Joseph Edward Cronin, who guided the Washington Senators to the American League pennant in 1933 as a player and manager, and later become president of the American League, died yesterday at his home in Osterville, Mass., at the age of 77 after a long illness.
Mr. Cronin, an all-star shortstop, was elected to the Hall of Fame in 1956 after an 18-year playing career in which he compiled a lifetime batting average of .301. For 13 of those years he was a player-manager, directing the Senators in 1933 and 1934 and the Boston Red Sox from 1935 to 1947, playing shortstop for all but the last two seasons.
His best year in the major leagues was 1930 when he hit .346 with the Senators, drove in 126 runs and was voted the league's most valuable player.
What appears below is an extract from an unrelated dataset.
First-principles data

| Crystal | Space group | Method | Result |
|---|---|---|---|
| lanthanum copper silicide LaCuSi3 | I4mm | isotropic Eliashberg theory in r2SCAN | T_c obtained from the isotropic Eliashberg equations with the r²SCAN functional 4.4 K |
| LaOSbZn | P4/nmm | hybrid DFT (HSE06) | net magnetization 0.00 μB per atom |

During his career he earned a reputation as a clutch hitter.
"With a man on third and one out, I'd rather have Cronin hitting for me than anybody I've ever seen and that includes (Ty) Cobb, (Al) Simmons and the rest of them," Philadelphia Athletics Manager Connie Mack once said of Cronin, who was born to poverty in San Francisco Oct. 12, 1906.
After his father died during Mr. Cronin's teens, his mother and older brothers worked to send him to parochial school, where he was a standout in tennis, basketball, baseball and soccer. He was offered a scholarship to St. Mary's College in California, but turned it down to earn a living as a baseball player.
The Pittsburgh Pirates signed him in 1926 with a $200 bonus, but dropped him because his hitting was not satisfactory. Three years later, he broke into the Washington Senators' starting lineup. In 1932, at the age of 26, Mr. Cronin was named player-manager of the Senators.
Mr. Cronin's marriage to Mildred Robertson, the adopted daughter of Senators owner Clark Griffith, was encouraged by Senators scout Joe Engel, who sent a telegram to Robertson a few days before Mr. Cronin was called up to the team.
"Dear Mildred. Am bringing you home a real sweetie in Joe Cronin. So be dolled up Wednesday or Thursday to meet him. Tall and handsome . . . " They were married in 1934.
Despite the kinship, Griffith sent Mr. Cronin to the Boston Red Sox after the 1934 season in exchange for $250,000 and another shortstop. Under Mr. Cronin, the Red Sox won a pennant in 1946 but lost the World Series to St. Louis. He became general manager of the team in 1948 and president of the American League in 1959. He served in that capacity until 1974, when he was replaced by Lee MacPhail.
One of his last public appearances was at Fenway Park last May, when the Red Sox retired his No. 4 along with Ted Williams' No. 9. Sitting in a wheelchair, Mr. Cronin listened to Ted Williams praise him.
"Joe Cronin was a great player, a great manager, a wonderful father," said Williams. "No one respects you more than I do, Joe. I love you. In my book, you're a great man."
In addition to his wife, Mr. Cronin is survived by four children, Thomas, of Minnetonka, Minn., Michael of Sudbury, Mass., Kevin of Boston, and Maureen C. Hayward of Osterville, and by nine grandchildren.